■ Task set ■
**a)** List every R package that the code in the silhouette score post either loads with library() or names before a double colon, giving each one once.
**b)** Which clustering method produced the clusters that the author of the silhouette score post wants to validate?
**c)** In one to three sentences, explain why the author of the silhouette score post is looking for an alternative metric.

■ Exercise text ■
▬▬▬▬▬▬

I am using silhouette scores as a post-hoc measure of cluster validity for clusters derived from DBSCAN, but the metric fails to accurately capture what is happening in a particular situation that occurs in my data, and I am looking for alternatives.
The issue occurs when there are two nearby, but clearly separated clusters, which a silhouette score marks as not well distinguished. I present an example below. Is there an alternative metric that is used in clustering that might resolve this issue with silhouette scores?
library(dplyr)
library(ggplot2)
n = 1000
x = rnorm(n, mean = 0, sd = 0.5)
y = rnorm(n, mean = 0, sd = 0.5)
split = 0.05
df = data.frame(x = x, y = y)
df = df %>%
dplyr::filter(x < -1*split | x > split) %>%
mutate(
group = ifelse(x < split, 1, 2)
)
plot(df$x, df$y, col = factor(df$group))
silhouette_score = cluster::silhouette(df$group, dist = dist(df$x, df$y)) %>%
as.data.frame()
silhouette_score %>%
group_by(cluster) %>%
summarise(mean(sil_width))
ggplot(silhouette_score, aes(x = sil_width)) +
geom_histogram() +
facet_grid(~cluster)

▬▬▬▬▬▬

■ Supplied data ■

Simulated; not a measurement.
{"formula": "Ba6Au2AsI3", "space_group": "C2/m", "property": "magnetic ground state among collinear orders", "method": {"name": "r²SCAN+rVV10", "program": "dft", "known_error": "On insulators without a U in our tests, it told rightly whether a magnet has a net moment or is an antiferromagnet in 124 of 135, missed measured ordered moments by 0.4 μB on average, and gave an order to 9 of 22 that really have none. Its competing phases and elements may have used any of our builds. Put on one zero, their energies agreed within 0.13 meV per atom in nine of ten, but about one magnetic run in fifty ended in another state."}, "notes": ["The moments are spins alone, and a site's is that within a sphere whose radius is about 0.4 of its atom's shortest bond.", "A label such as Ba2 counts that element's sites, in the structure's order.", "The values leave out spin–orbit coupling.", "With spin–orbit coupling a gap in r²SCAN+rVV10 is usually too narrow, so it needn't be nearer the real one than the gap without."], "caution": "Some of these results are doubtful; see the notes after them.", "structure": {"cell": {"a": 8.156, "b": 14.363, "c": 8.824, "beta": 107.19}, "sites": [["Ba", "4i", 0.2528, 0, 0.7837], ["Ba", "8j", 0.2401, 0.163, 0.2069], ["Au", "4g", 0, 0.3345, 0], ["As", "2a", 0, 0, 0], ["I", "2d", 0, 0.5, 0.5], ["I", "4h", 0, 0.1678, 0.5]], "relaxed_in": "r²SCAN+rVV10", "starting_structure": "a calculated one from the Alexandria database"}, "values": {"magnetic_order": "antiferromagnetic", "kind_of_order_is_decided_in_this_method": true, "net_moment_μB_per_formula_unit": 0.0, "site_moments_μB": {"Ba2": [0.09, -0.09], "Au": [0.1, -0.1]}, "list_of_orders": [{"order": "parallel spins with another filling of the orbitals", "energy_meV_per_magnetic_atom": -23}, {"order": "the ground state's order", "energy_meV_per_magnetic_atom": -19.2}, {"order": "parallel spins", "energy_meV_per_magnetic_atom": 0}, {"order": "no moments", "energy_meV_per_magnetic_atom": 45}]}, "ground_state": {"method": "r²SCAN+rVV10", "program": "dft", "energy_above_hull_meV_per_atom": 43}, "notes_on_the_results": {"notes": ["By their coarse meshes of k-points, the list's energies can be several meV off.", "Spins are opposed in 1/3 of the Au–Au pairs at 4.75 Å. The spins form (010) layers 2.4 to 4.8 Å apart, two up and two down.", "This is the lowest state found from seven collinear starts. The list's distances and energies, per Au, are from rougher runs with fewer k-points, on the structure relaxed from parallel spins. With the two compared states relaxed and with the full k-points, this state lies 30 meV per Au below the state that is the list's zero. Most of the moment lies outside the spheres of the atoms that count as magnetic, so these energies aren't couplings between those atoms' spins.", "In r²SCAN+rVV10, a gap as narrow as this crystal's is often half the real one, or less."]}}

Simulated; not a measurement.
{"formula": "Sc2Hf2Sn2N", "space_group": "I4/mmm", "property": "Mössbauer parameters", "of": {"nucleus": "119Sn"}, "method": {"name": "r²SCAN", "program": "dft", "known_error": "In our tests its isomer shifts missed 27 measured ones by 0.12 mm/s on average, and its splittings were typically a quarter off, and too large for tin(II)."}, "notes": ["The parameters are for atoms at rest. Velocities are for the γ ray of 23.87 keV. The splitting has the sign of eQVzz, for the excited level's tabulated quadrupole moment Q of −132 mb (Stone, IAEA, INDC(NDS)-0833, 2021).", "The isomer shift is against CaSnO₃ or SnO₂, from the density at the nucleus by a straight line that is fitted to the measured shifts of 27 sites. How well it ranks similar crystals hasn't been tested.", "Spin–orbit coupling is left out, which can move the gradients at and beside Hf and Sn. In our tests it moved some heavy elements' by next to nothing, and Bi's in Bi₂Se₃ by over half."], "values": {"sites": {"Sn": {"isomer_shift_mm_per_s": 1.74, "quadrupole_splitting_mm_per_s": 0.35, "Vzz_1e21_V_per_m2": -4.28, "asymmetry": 0, "Vzz_axis": "along c (towards a neighbouring Sc)"}}}, "structure": {"cell": {"a": 4.353, "c": 15.077}, "sites": [["Sc", "4e", 0, 0, 0.1557], ["Hf", "4c", 0, 0.5, 0], ["Sn", "4e", 0, 0, 0.3549], ["N", "2a", 0, 0, 0]], "relaxed_in": "r²SCAN", "starting_structure": "a calculated one from the Alexandria database"}, "ground_state": {"method": "r²SCAN", "program": "dft", "energy_above_hull_meV_per_atom": 66, "magnetic_order": "none"}, "notes_on_the_results": {"notes": ["By Löwdin's projections, Sn's valence shell holds 1.41 s and 3.30 p electrons, of which the p orbital along the axis of Vzz holds 1.14 electrons, and the two across it 1.08 each on average. These counts move charge from anions to cations, so they compare only between sites with like neighbours, and to about 0.03 electron. In our tests an imbalance of under 0.2 electron followed the gradient poorly. In a few test crystals an s electron was worth about +3.6 mm/s of shift, and a p electron −0.4."]}, "run_times": {"this_property": ["r²SCAN single point with electric field gradients (7 atoms, 3,087 k-points): 17 s on 16 vCPUs (AMD EPYC).", "r²SCAN single point with electric field gradients (7 atoms, 1,728 k-points): 32 s on 4 vCPUs (AMD EPYC).", "r²SCAN single point (7 atoms, 800 k-points): 24 s on 4 vCPUs (AMD EPYC).", "Together these used 8.3 vCPU-minutes."]}}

▬▬▬▬▬▬

■ Written answers ■
**a)**
- dplyr
- ggplot2
- cluster

**b)** The clusters were derived from DBSCAN.

**c)** Silhouette scores fail to accurately capture what is happening in a particular situation that occurs in the author's data. When two clusters are nearby but clearly separated, the silhouette score marks them as not well distinguished.